3. Thai flavors are bold, never timid.
This is one that I struggled with at first, I think because Thai flavors are so unique from those of any other cuisine. It took a little while for my tastebuds to adapt to these flavors and then some more time to build up to stronger and stronger versions of them. Now, when the boyfriend’s dad tells me that a dish needs more flavor, I’m much more amenable to adding another handful of chilis, another quarter cup of fish sauce, and squeezing the juice from an entire lime into the pot to achieve those characteristically bold “in your face” Thai flavors.
4. Cooking Thai food requires the use of your tastebuds.
It’s true. Cooking Thai food is an active process that constantly requires you to taste what you’re making and adjust the flavors accordingly. If something is too sweet, salty, sour, or hot, you have to be able to correct for those flavors. And generally, you have to do this very quickly as many dishes are cooked over super high heat within a matter of minutes. This process of tasting and adjusting is a skill that the boyfriend learned early on, but I have managed to pick up over time (and if I can, so can you!).
5. You can’t just dump peanut sauce on top of a dish and call it Thai.
When I ask others what they think of when they think of Thai food, I commonly get responses involving peanut sauce (vegetables and pineapple with peanut sauce, noodles with peanut sauce, beef covered in peanut sauce, etc). I think it’s safe to say after a year of cooking Thai food that none of these are typical Thai dishes. I’m not even sure they’re Thai dishes at all, although I can certainly understand the temptation to smother anything and everything with this delicious sauce.
So with this knowledge and a year’s worth of experience making and tasting Thai food behind me, I decided to give pad Thai another shot. Last year, my two biggest stumbling blocks were 1) the rehydration of the noodles and 2) the balance of flavors in the pad Thai sauce.
The noodles were difficult because, as I’ve since learned, I wasn’t rehydrating them enough beforehand. If you start with hard noodles, it’s going to take much too long to cook them in the wok with all of the other ingredients. The opposite is also true though, if you start out with noodles that are too soft, they’ll turn into a gloppy mess when cooking.
So this year I performed some scientific experiments with a handy kitchen timer and found the perfect rehydration time for my noodles in my kitchen is 6 minutes in a pot of very hot water.
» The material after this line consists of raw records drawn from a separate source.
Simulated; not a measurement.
{"formula": "CaBiTaO5", "space_group": "Pbca", "property": "orbital make-up of the electronic states", "method": {"name": "r²SCAN, with Löwdin's projections of the states", "program": "our DFT code", "known_error": "In our tests on 61 crystals, our DFT code and VASP agreed within 0.05 eV on a centre and 1 point on a share nine times in ten, but another choice of orbitals often changes a share by 10 to 60% of itself, and typically moves a centre by 0.1 eV, or by 0.3 for an early metal's d and 0.7 for a metal's p."}, "notes": ["Our DFT code projects the states on free atoms' orbitals, made orthogonal by Löwdin's method, and our own script averages over energy, so counts and shares are approximate.", "A shell's centre is the mean energy of the middle 80% of its filled states, over all its element's atoms, and its marks are the means around their 10% and 90% points. Its count includes its share of the bonds, so a formally empty shell has one too.", "What a shell has below the lowest energy that is counted, as in the 2s bands of N, O and F, is left out, so its count can be short.", "Energies are from the valence-band top, and states are counted down to −12 eV, or −17 for Bi 6s. A shell may have gaps between its marks, so its centre is a mean and needn't be a level. Weight in a distant band can pull a mark far out, and the centre too.", "The shares of the highest filled and the lowest empty state are means over any states that are degenerate with them. Those within 0.3 eV can differ, since a flatter band nearby can outweigh that state.", "The rest of the states lies in shells that aren't named, such as most elements' outer s, or in no orbital, as between the atoms. Most metals' empty p shells aren't projected on, so their neighbours' counts and shares take in part of that weight.", "The empty d shell of Ca is projected on for the shares, and not for the counts.", "The d shell of Ca is wide enough to take in part of the neighbours' states, so its weight in the filled states can be too high.", "These states are calculated without spin–orbit coupling, which would split Bi 6p and Ta 5d.", "The remaining notes are on the crystal's structure and ground state.", "With spin–orbit coupling a gap in r²SCAN is usually too narrow, so it needn't be nearer the real one than the gap without."], "caution": "The crystal's structure or ground state is in some doubt; see the notes after the results.", "values": {"filled_shells": {"Bi 6s": {"electrons_per_atom": 1.7, "centre_eV": -7.8, "lower_mark_eV": -9.6, "upper_mark_eV": -0.6}, "Bi 6p": {"electrons_per_atom": 1.4, "centre_eV": -3.3, "lower_mark_eV": -4.7, "upper_mark_eV": -0.9}, "Ta 5d": {"electrons_per_atom": 2.4, "centre_eV": -3.56, "lower_mark_eV": -4.6, "upper_mark_eV": -1.8}, "O 2p": {"electrons_per_atom": 5.0, "centre_eV": -2.23, "lower_mark_eV": -4.3, "upper_mark_eV": -0.6}}, "shares_within_0.3_eV_of_the_valence_band_top_percent": {"O 2p": 79, "Bi 6s": 11, "Bi 6p": 5, "Ta 5d": 2, "Ca 3d": 1, "the rest": 2}, "shares_within_0.3_eV_of_the_conduction_band_bottom_percent": {"Bi 6p": 61, "O 2p": 8, "Ta 5d": 4, "Ca 3d": 1, "the rest": 25}, "shares_of_the_highest_filled_state_percent": {"O 2p": 78, "Bi 6s": 11, "Bi 6p": 6, "Ta 5d": 2, "Ca 3d": 1, "the rest": 2}, "shares_of_the_lowest_empty_state_percent": {"Bi 6p": 60, "O 2p": 5, "Ta 5d": 2, "Ca 3d": 1, "the rest": 31}}, "structure": {"cell": {"a": 5.482, "b": 16.082, "c": 10.413}, "sites": [["Ca", "8c", 0.0257, 0.069, 0.1342], ["Bi", "8c", 0.0431, 0.7434, 0.145], ["Ta", "8c", 0.0313, 0.5748, 0.8825], ["O", "8c", 0.0911, 0.1758, 0.6918], ["O", "8c", 0.222, 0.6387, -0.0047], ["O", "8c", 0.2158, 0.031, 0.5084], ["O", "8c", 0.2534, 0.5232, 0.7646], ["O", "8c", 0.2461, 0.6683, 0.2761]], "relaxed_in": "r²SCAN", "starting_structure": "a calculated one from the Alexandria database"}, "ground_state": {"method": "r²SCAN", "program": "our DFT code", "energy_above_hull_meV_per_atom": 30, "magnetic_order": "none"}, "notes_on_the_results": {"notes": ["The remaining notes are on the crystal's structure and ground state.", "The ground state's band edges weren't searched for again with spin–orbit coupling, so its gap with that may be too wide.", "Without spin–orbit coupling, a wide gap in r²SCAN of an oxide of Bi is typically within about 10% of the measured edge of absorption."]}, "run_times": {"this_property": ["Our DFT code, r²SCAN single point with density of states, 2 runs (64 atoms, 45 k-points, 240-point k-mesh for the density of states): 3.1 to 6.8 min each on 16 vCPUs.", "Of these, the runs added for the analysis of the shells (methods run: r²SCAN) used 1.8 vCPU-hours.", "Of these, the runs added for the analysis of the band edges (methods run: r²SCAN) used 50 vCPU-minutes.", "A calculation may also rest on runs that weren't added for it."]}}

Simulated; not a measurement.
{"formula": "CaIr2O6", "space_group": "Pnma", "property": "Mössbauer parameters", "of": {"nucleus": "193Ir"}, "method": {"name": "r²SCAN", "program": "our DFT code", "known_error": "In our tests its isomer shifts missed 7 measured ones by 0.12 mm/s on average, of a range of 2.5, but none was in an alloy."}, "notes": ["The parameters are for atoms at rest. They are calculated with harder PAW data than usual. Velocities are for the γ ray of 73 keV. The splitting has the sign of eQVzz, for the ground level's tabulated quadrupole moment Q of +751 mb (Stone, IAEA, INDC(NDS)-0833, 2021).", "The hyperfine field rests on the calculated magnetic order, leaves out its orbital and dipolar parts, which can be as large, and isn't given as a value. It has hardly been tested at this nucleus, and may be several times off.", "The isomer shift is against Ir metal, from the density at the nucleus by a straight line that is fitted to the measured shifts of 7 sites. So few sites make the known error itself unsure, and five of them are complex ions, which we calculated in salts of our own choice. We have compared this nucleus's splitting with measurement in only one oxide, where they agreed.", "Spin–orbit coupling is left out, which can move the gradients at and beside Ir. In our tests it moved some heavy elements' by next to nothing, and Bi's in Bi₂Se₃ by over half.", "The gradients are those of the magnetic state, whose order, uneven filling of the orbitals or slight distortion can give a site a gradient or an asymmetry that the structure's symmetry forbids.", "In our repeats, our DFT code's and VASP's largest splittings of this nucleus differed by over a quarter in 8 of 34 crystals.", "The gradient at Ir depends on how its open d shell is filled, which spin–orbit coupling, left out here, can change. In our tests on four salts of Fe with nearly degenerate d orbitals, the splittings were mostly 1.6 to 3 times too large.", "The remaining notes are on the crystal's structure and ground state.", "Without a U, r²SCAN can turn an insulating oxide or halide with moments into a metal.", "The magnetic orders were compared without spin–orbit coupling, which is strong on Ir, and can change which is lowest.", "r²SCAN can give a metal moments that are too large, or that the real one lacks, and can choose the wrong order."], "caution": "The crystal's structure or ground state is in some doubt; see the notes after the results.", "values": {"sites": {"Ir": {"isomer_shift_mm_per_s": -0.21, "contact_hyperfine_field_T": null}}}, "structure": {"cell": {"a": 10.926, "b": 7.276, "c": 5.285}, "sites": [["Ca", "4c", 0.0454, 0.25, 0.0398], ["Ir", "8d", 0.1386, 0.5013, 0.5593], ["O", "4c", 0.1461, 0.25, 0.4345], ["O", "4c", 0.3738, 0.25, 0.1861], ["O", "8d", 0.0237, 0.5428, 0.2731], ["O", "8d", 0.2143, 0.0653, 0.8777]], "relaxed_in": "r²SCAN", "starting_structure": "a guess, made by putting other elements into another crystal's structure, and relaxing or resizing it with learned potentials"}, "ground_state": {"method": "r²SCAN", "program": "our DFT code", "energy_above_hull_meV_per_atom": 4, "magnetic_order": "antiferromagnetic"}, "notes_on_the_results": {"notes": ["At Ir the calculation gives a contact hyperfine field of size 50.1 T.", "By Löwdin's projections, Ir's d orbitals hold 6.79 electrons, and dxy + dx²−y² − (dxz + dyz)/2 − dz² is −0.19, with z along the axis of Vzz. These counts move charge from anions to cations, so they compare only between sites with like neighbours, and to about 0.03 electron. A positive imbalance makes Vzz more positive, but uneven p orbitals, which aren't counted, often outweigh it.", "The remaining notes are on the crystal's structure and ground state.", "An estimate puts this formula's other structure higher. It rests on a stored DFT result in VASP's r²SCAN, shifted by a fit to the scale of our DFT code's r²SCAN. Only the shift depends on a structure that a learned potential relaxed.", "Spin–orbit coupling takes the ground state's density of states at the Fermi level from 0.28 to 0.50 per eV per atom.", "By the formula's charges, its Ir has four 5d electrons, and in an octahedron spin–orbit coupling usually leaves such an ion with no moment (J = 0). So the real crystal may well have no moments on Ir, and no order of them. In our tests K₂OsBr₆ and Ba₂YIrO₆ kept their moments even with the coupling, though both are really non-magnetic (Warzanowski et al., doi:10.1103/PhysRevB.108.125120, 2023; and Hammerath et al., arXiv:1707.06027, 2017).", "Spin–orbit coupling takes the ground state's largest spin moment from 0.58 to 0.34 μB."]}, "run_times": {"this_property": ["Our DFT code, r²SCAN single point with electric field gradients, 2 runs (36 atoms, spin-polarised, 800 eV cutoff): 7.0 min (120 k-points) and 16 min (240 k-points) on 16 vCPUs (AMD EPYC).", "Our DFT code, r²SCAN single point (36 atoms, 240 k-points, spin-polarised): 4.3 min on 16 vCPUs (AMD EPYC).", "Together these used 7.2 vCPU-hours."]}}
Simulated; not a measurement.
{"formula": "KCaCuCl4", "space_group": "P2_1/m", "property": "relaxed structure and formation energy", "method": {"name": "r²SCAN+rVV10", "program": "dft"}, "notes": ["A learned potential took the relaxation's first steps, and DFT finished it. No distortion of lower symmetry was looked for, except any that an order of spins or orbitals brings, so the crystal may be unstable against one.", "The hull is built from a list of measured and predicted phases of these elements, in the same method. Most of those were relaxed by a learned potential and then loosely by DFT, which in a few left the potential's cell as it was.", "In our tests the cohesive energies of 22 transition metals missed by 0.4 eV per atom on average, and a compound carries its elements' errors in proportion.", "A label such as Cl1 counts that element's sites, in the structure's order.", "The formation energy is relative to bcc K, fcc Ca, fcc Cu and Cl₂ molecules.", "Our list of phases has no other structure of this formula, so none was compared.", "r²SCAN binds monovalent Cu in halides too weakly against divalent Cu and the metal, by 0.3 to 0.5 eV for each Cu atom in our tests against measurement. So it makes the real CuCl, CuBr and CuI unstable, and halides with less Cu too stable.", "r²SCAN+rVV10 puts Cu's and Ag's filled d levels too high, so such a compound's gap is typically 1 to 2 eV too narrow, and can close."], "structure": {"cell": {"a": 6.379, "b": 6.727, "c": 8.389, "beta": 108.98}, "sites": [["K", "2e", 0.2306, 0.25, 0.053], ["Ca", "2e", 0.2276, 0.25, 0.5562], ["Cu", "2e", 0.7657, 0.25, 0.6789], ["Cl", "2e", 0.5435, 0.25, 0.4056], ["Cl", "2e", 0.5733, 0.25, 0.861], ["Cl", "4f", 0.0198, 0.5077, 0.7175]], "relaxed_in": "r²SCAN+rVV10", "before_relaxation": {"source": "a calculated one from the Alexandria database", "space_group": "P2_1/m", "cell": {"a": 6.521, "b": 6.943, "c": 8.6, "beta": 108.79}, "sites": [["K", "2e", 0.2443, 0.25, 0.0553], ["Ca", "2e", 0.2215, 0.25, 0.5535], ["Cu", "2e", 0.7686, 0.25, 0.6778], ["Cl", "2e", 0.5349, 0.25, 0.4099], ["Cl", "2e", 0.5625, 0.25, 0.8489], ["Cl", "4f", 0.0151, 0.5042, 0.713]]}}, "values": {"formation_energy_eV_per_atom": -2.019, "energy_above_hull_meV_per_atom": 44, "cohesive_energy_eV_per_atom": 3.81, "band_gap_eV": 3.15, "gap_is_direct": false, "least_direct_gap_eV": 3.22, "density_g_per_cm3": 2.78, "volume_Å3_per_atom": 24.31, "magnetic_order": "none", "dimensions_of_bonding": 3, "is_polar": false, "nearest_neighbours_Å": {"Cu–Cl": 2.25, "Ca–Cl": 2.7, "K–Cl": 2.98}, "neighbours": {"K": "8 Cl at 2.98 to 3.58 Å and 1 Cu at 3.55 Å [1 more Cl at 3.97 Å]", "Ca": "8 Cl (6 at 2.70 to 2.84 and 2 at 3.64 Å) and 2 Cu at 3.25 and 3.42 Å [1 more Cl at 4.13 Å]", "Cu": "4 Cl (1 at 2.25, 1 at 2.27 and 2 at 2.32 Å) [CuCl₄ tetrahedron, angles 97 to 115°]", "Cl1": "1 Cu at 2.27 Å, 3 Ca (1 at 2.70 and 2 at 3.64 Å) and 1 K at 2.98 Å", "Cl2": "1 Cu at 2.25 Å, 1 Ca at 2.78 Å and 3 K (1 at 3.11 and 2 at 3.58 Å)", "Cl3": "1 Cu at 2.32 Å, 2 Ca at 2.79 and 2.84 Å and 2 K at 3.20 and 3.30 Å"}, "lowest_mixture_of_other_formulas": [{"formula": "KCaCl3", "space_group": "Cmcm", "share_of_atoms": 0.714, "formation_energy_eV_per_atom": -2.634, "structure_is_by_analogy": true}, {"formula": "Cu3Cl4", "space_group": "I-42m", "share_of_atoms": 0.25, "formation_energy_eV_per_atom": -0.725, "structure_is_from": "OQMD"}, {"formula": "Cu", "share_of_atoms": 0.036}], "energy_above_that_mixture_meV_per_atom": 44}, "notes_on_the_results": {"notes": ["Through its 8 Cl, Ca shares edges with 4 Ca and 4 Cu, and corners with 2 Ca. Through its 4 Cl, Cu shares edges with 4 Ca. That count leaves out K.", "No moments survive from a start with parallel spins.", "The band gap is indirect, from the zone-boundary point k = (0.5, 0, 0) to Γ. The least direct gap lies at Γ. Here k is in the reciprocal axes of the conventional cell."], "on_the_method": {"known_error": "On compounds with a large volume per atom in our tests, it missed measured formation enthalpies by 0.06 eV per atom and volumes by 1.7% on average. Its competing phases and elements may have used any of our builds. Put on one zero, their energies agreed within 0.13 meV per atom in nine of ten, but about one magnetic run in fifty ended in another state."}}, "run_times": {"relaxation_and_ground_state": ["The learned potential PET-MAD, first guess at the structure, which DFT may not use (14 atoms): 11 s on 4 vCPUs (AMD EPYC).", "r²SCAN+rVV10 single point (14 atoms, 24 k-points, spin-polarised): 21 s on 4 vCPUs (Intel Xeon).", "r²SCAN+rVV10 single point (14 atoms, 120 k-points): 7 s on 16 vCPUs (Intel Xeon).", "r²SCAN+rVV10 relaxation (14 atoms, 24 k-points, 6 steps): 15 s on 16 vCPUs (Intel Xeon).", "r²SCAN+rVV10 single point with band energies, 2 runs (14 atoms, 30 k-points): 7 s (bands at 27 k-points) and 18 s (bands at 86 k-points) on 16 vCPUs (Intel Xeon).", "Together these used 15 vCPU-minutes."]}}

I’d encourage you to do the same experiment at your home and see what works for you.
Whereas the noodles can be figured out with a bit of scientific experimentation, the sauce is harder to master, at least for me. This is because there isn’t a set recipe for it. You start with equal parts tamarind paste, palm sugar, and fish sauce, but because there is such variation in the sourness of the tamarind, you have to adjust the other ingredients by taste alone to get a perfectly balanced sauce. The first pad Thai sauce I made last year elicited a very emphatic “ugh!” from the boyfriend. Fortunately, after a year of tasting Thai food, making this sauce has gotten easier for me, which means I don’t get quite so many disgusted faces from the boyfriend these days.
Now that I’ve gotten these two fundamental things figured out, I can consistently make a pad Thai that the boyfriend approves of. My last attempt even got a 5-star rating! Of course, there’s always room for improvement. Perhaps over the next year, I’ll work on incorporating some of the more traditional ingredients like salted radish and shrimp paste into my pad Thai. For now, though, as long as the boyfriend is happy with this dish, I am too.